— Task instructions —
Return all lines in the data where the string "sphere" can be found.

— Exercise input —
Calculated properties

According to r²SCAN+rVV10, single Zr atom on freestanding graphene containing a V6 pore (one missing hexagon) (remark: this method missed its lab check) has an adsorption energy at the most stable site, relative to the isolated atom (positive = bound) of 9.99 eV, an energy at the most stable site relative to bulk Zr of -4.04 eV and a most favorable site energy, adatom on the perfect sheet as reference of -8.13 eV.

According to DFT (r2SCAN), an O atom (bonded to 1 Ga and 3 Zn; 2.94 Å from the defect) at an O vacancy holding two H (charge 0; as two H on metals; the missing O was bonded to 2 In, 1 Ga and 1 Zn; nearest metals In at 2.1 Å, Zn at 2.2 Å, Ga at 2.3 Å, In at 2.6 Å and Zn at 3.0 Å) in amorphous InGaZnO4 (remark: not checked against measurements; a learned potential made the glass; with the core hole its sign may differ) has an initial-state contribution to the O 1s binding energy shift from the average over O atoms in the defect-free film of 0.41 eV and an O 1s binding energy shift in the initial-state approximation, relative to the same atom without the defect of 0.23 eV.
Formula; Space group; Case; measured; Functional; Remark; Result
defect chalcopyrite ZnGa2Se4; I-4; +1.5% shear strain between [110] and [001]; -; PET-OMat-S (machine-learned potential); -; "E_strain 0.555 meV/atom; shear component of the stress tensor 0.484 GPa"
WMoS2Se2; P-6m2; -; -; rev-vdW-DF2; -; "hole eff. mass (directional harmonic avg.) 0.808 m₀; Hill shear modulus 39.14 GPa; Hill-averaged Young's modulus 94.68 GPa; c11 209.1 GPa; c12 47.07 GPa"
Sn₃Si₂GeS₁₂; #1; -; -; SevenNet-0 (machine-learned potential); -; "Hill shear modulus 11.05 GPa; Hill-averaged Young's modulus 28.23 GPa; Hill-averaged Poisson ratio 0.278; polycrystalline longitudinal elastic wave velocity vl 3.394 km/s; transverse elastic wave velocity in the polycrystal 1.883 km/s; Debye temperature from elastic constants 211.5 K"
ScInO₃; #140; -; -; PET-OMat-S (machine-learned potential); -; mean atomic volume 13 Å³/atom
Au2In2SeS3; C2; -; -; r2SCAN; -; me* 0.51 m₀
Rb₂S₃; #36; (100) biaxial strain, ε = +1%; -; GLLB-SC; -; hole eff. mass (directional harmonic avg.) 4.668 m₀
TaNbMo₂Se₈; -; 2D slab; -; r2SCAN; -; workfunction 5.6 eV
Tl₄Au₆S₅; #157; -; -; PW91; -; computed min. direct gap 1.261 eV
ordered NiGe₀.₅Si₀.₅; #31; [001] axis strained uniaxially by -0.75%; -; PET-MAD-S 1.6 (machine-learned potential); -; "E_strain 0.236 meV/atom; stress along the uniaxial loading direction (positive for tension) -0.818 GPa"
orthorhombic Bi₂Se₃; #62; -; "a = 11.83, b = 4.09, c = 11.62 Å (diffraction, on the paper's own axes); Bi2Se3 (R-3m): density = 7500 kg/m³"; PBE; -; "lattice parameter a 12.63 Å; unit-cell edge length b 4.161 Å; lattice constant c 11.60 Å; crystal density 7.137 g/cm^3; average distance from each atom to its closest neighbor 2.798 Å"
Hf₂NbTiO₈; #111; -; -; LDA; doubtful; near-Fermi-level density of states (DOS, window half-width ≈ 0.4 eV) 0.370 states/eV per atom
La₂Ti₂O₇; #36; (001) biaxial strain, ε = -2.25%; -; rev-vdW-DF2; -; "hole eff. mass (directional harmonic avg.) 2.448 m₀; E_strain 10.43 meV/atom; average in-plane normal stress (+ tensile, − compressive) -5.891 GPa"
HgZnSSe; #160; [0001] axis strained uniaxially by +2%; -; PBEsol; -; "lattice parameter a 4.047 Å; lattice constant c 20.35 Å; crystal density 6.505 g/cm^3; average distance from each atom to its closest neighbor 2.414 Å; distance from selenium to the closest atom in its first coordination shell 2.475 Å; distance from selenium to the furthest atom in its first coordination sphere 2.644 Å"
Co3Ni3Cd2N2; Pmmm; -; -; LDA; -; magnetization M 0.2 μB/atom
tetrataenite (NiFe); -; [100] axis strained uniaxially by +0.5%; unstrained Fe0.5Ni0.5 (alloy, Fm-3m): saturation moment per atom = 1.56 μB (single crystal, 300 K, disordered, volume magnetization); TPSS; -; magnetization M 1.6 μB/atom
ordered Sn₀.₂₅Si₀.₇₅O₂; #71; (010) biaxial strain, ε = -3%; -; PBEsol; -; "minimum optical phonon frequency ω_min at the Γ point (imaginary modes negative) 150.9 1/cm; ε∞ (isotropic average) 3.611; orientationally averaged refractive index in the long-wavelength limit 1.900"
CrVS₄; #187; +1.5% biaxial strain parallel to (0001), zero out-of-plane strain; -; rev-vdW-DF2; -; magnetization M 0.1 μB/atom
Cd₃SeTe₂; #119; [100] axis strained uniaxially by -3.6%; -; PET-OMAD-S (machine-learned potential); -; mean atomic volume 32 Å³/atom
vacancy-ordered double perovskite K₂TiCl₆; #225; -; volume = 26.08 Å³/atom (diffraction); MACE-MPA-0 (machine-learned potential); -; mean atomic volume 29 Å³/atom
CaCuV₄O₁₂; #2; -; -; LDA; doubtful: it includes the strain energy of another functional's geometry; ΔHf -2.4 eV/atom
Mg₂SnGeO₆; #146; -; -; SevenNet-l3i5 (machine-learned potential); without LO-TO splitting; highest Γ-point phonon frequency 637 1/cm
Ta₅TiC₃Si₃; #8; -; -; PET-OMAD-S (machine-learned potential); -; bulk modulus 198 GPa
WTaSe₃Te; #156; [112̄0] axis strained uniaxially by -2.4%; -; LDA; -; "near-Fermi-level density of states (DOS, window half-width ≈ 0.2 eV) 0.679 states/eV per atom; E_strain 4.495 meV/atom; stress along the uniaxial loading direction (positive for tension) -2.305 GPa"
BaSrFeBiO6; F-43m; -; -; PBEsol; not the ground state; mean atomic volume 14 Å³/atom
AgInTe₂; #115; P = 1.5 GPa; -; PET-MAD-S 1.6 (machine-learned potential); -; minimum optical phonon frequency ω_min at the Γ point (imaginary modes negative) 28.06 1/cm
PdNi₆Cu₂Sn₃; #164; (0001) biaxial strain, ε = -3%; -; PBEsol; -; "near-Fermi-level density of states (DOS, window half-width ≈ 0.4 eV) 0.535 states/eV per atom; E_strain 26.68 meV/atom; average in-plane normal stress (+ tensile, − compressive) -11.24 GPa"
SnSi₂; #156; -; -; PBEsol; -; bulk modulus 69 GPa
Ge₃C₅; #215; at the lattice parameters of Si₃C₅; -; PBEsol; -; minimum optical phonon frequency ω_min at the Γ point (imaginary modes negative) 226.3 1/cm
TaNbO₅; #6; (001) biaxial strain, ε = -0.8%; -; PBE; -; computed band gap 2.0 eV
PtPdSi₂; #31; (010) biaxial strain, ε = +1%; -; LDA; -; "near-Fermi-level density of states (DOS, window half-width ≈ 0.2 eV) 0.255 states/eV per atom; E_strain 2.821 meV/atom; average in-plane normal stress (+ tensile, − compressive) 3.126 GPa"
TiTaCN; #160; -; -; MACE-MPA-0 (machine-learned potential); -; mean atomic volume 10 Å³/atom
MnFePtCo5; Pmmm; -2% uniaxial strain along [010]; -; PBE; -; "distance from platinum to the furthest atom in its first coordination sphere 2.619 Å; mean strain normal to the load axis 0.643 %"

— Result for this task —
HgZnSSe; #160; [0001] axis strained uniaxially by +2%; -; PBEsol; -; "lattice parameter a 4.047 Å; lattice constant c 20.35 Å; crystal density 6.505 g/cm^3; average distance from each atom to its closest neighbor 2.414 Å; distance from selenium to the closest atom in its first coordination shell 2.475 Å; distance from selenium to the furthest atom in its first coordination sphere 2.644 Å"
MnFePtCo5; Pmmm; -2% uniaxial strain along [010]; -; PBE; -; "distance from platinum to the furthest atom in its first coordination sphere 2.619 Å; mean strain normal to the load axis 0.643 %"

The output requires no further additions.